Day 21: Flores, Guatemala
In general I’m not a fan of tour guides and I was wary of Tikal tours. I’m not a history or archeological buff and I usually get everything I need to know beforehand and with on-site signage.
To be completely honest I usually forget most of the information by the time the sun has set.
In Central America I’m far more wary as there’s so much uncertainty about the Mayans, most often the “facts” are educated guesses and I’ve heard some wild guesses listening in on other tours.
So I wasn’t happy to hear that unlike other sites, Tikal allowed tours in first and the public bus afterwards. Rather than pout that life wasn’t fair I jumped on a friend’s offer to book me with his tour the next morning.
It was the right decision. Luis, our guide, is only 33 but has an amazing story. His father was a bushman and he grew up in the area. He was passionate about ecological issues and wanted to share the rainforest with us, which meant showing us every creature he could call into an open space.
Interestingly, he also worked on Survivor Guatemala and is apparently featured in episode 25 – for Survivor fans he says about 60% of the drama is real – which is far more than I had suspected.
Within the first 15 minutes Luis shows us few very large rodents (bigger than some dogs), entices a wild turkey to do its mating call and calls a crocodile to the water’s edge for photos. We hadn’t even entered the main site before he picked up a tarantula and held it next to anyone’s face that was brave enough.
The Tikal tours was delightfully light on dates and “facts” and more about the excavation of the site and plans to preserve the area. He explained the Mayan calendar and how we really weren’t going to die in 2012, we would just start a new calendar cycle.
As he noticed the group beginning to fade after a couple of hours he arranged for someone to come sell us fruit flavoured ice at the bargain price of one quetzale (12 cents) and recommended the tamarindo flavour.

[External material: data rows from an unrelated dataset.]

# Properties predicted by machine learning for materials that may not exist

Calculations on rhombohedral PrAu3Al7 [R-3c] with ML-r2SCAN (remark: 4f levels left out) yield an estimated E$_g$ (with SOC) of 0.00 eV.
With ML-r2SCAN+rVV10, we obtain for rhombohedral PbAt$_2$ [R$\bar{3}$m] an estimated E$_g$ (with SOC) of 0.67 eV.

Estimates, from a fitted model

Columns: ML-estimated ionization energy [eV]; ML-estimated formation energy [eV atom⁻¹]; ML-estimated volume per atom [Å³ per atom]; ML-estimated thermal conductivity k [W/m·K]
S3 Si1 Sr1: 6.69 -1.58 24 1.2
Hf2 S9 Sn3 Sr1: 5.59 -1.26 23 0.78
In2Ga7N9: 6.23 -0.56 12.3 33
CPbH6NF3: 7.17 -0.95 10.0 0.9
K(MnSe)2: 4.09 -0.99 25 2.2
Ca1 K6 Te4: 4.11 -1.31 41 1.1
GeS0.2Se1.8: 6.34 -0.35 27 1.6
CH6NPdCl3: 6.69 -0.50 13.1 1.4
Na3 Nb1 Te4: 5.32 -0.75 33 0.78
Br3 Sc1: 7.72 -1.99 30 1.7
Br1 Na3 S1: 4.87 -1.47 25 2.1
CsNa2P: 1.98 -0.43 29 1.0
Ba2 Be1 P2: 3.19 -1.03 27 1.4
ZrS0.59Se1.41: 6.34 -1.59 24 5.3
CsMnC2: 3.13 0.12 22 5.6
Cu1.79Li0.21SnS3: 5.45 -0.50 20 1.7
As9 Eu5 S18: 5.16 -0.90 24 1.3
Hg3H11C14N6Cl10: 6.83 -0.12 15.1 1.5
F4 H4 O11 S2: 9.48 -0.72 12.5 1.4
In0.99Al0.01N: 5.77 -0.10 15.3 61
HfS1.32Se0.68: 6.64 -1.69 23 5.7
C2 F5 N4 Sm4: 6.32 -2.54 13.5 2.6
CdH4Se4Br2C2: 6.18 -0.09 20 1.0
Cu5 K1 S3: 4.06 -0.49 17.5 0.67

Best of all, when my irrational fear of heights prevented me from climbing the steep ruins, he didn’t say a peep. I left feeling like people who hadn’t had a tour really missed out on something special. I think sometimes when people are planning a Central America itinerary they skip out on tours but really thing is something you should do.
If you’re heading to Tikal you may also want to check out the Yaxha ruins, which are about 70km from Flores.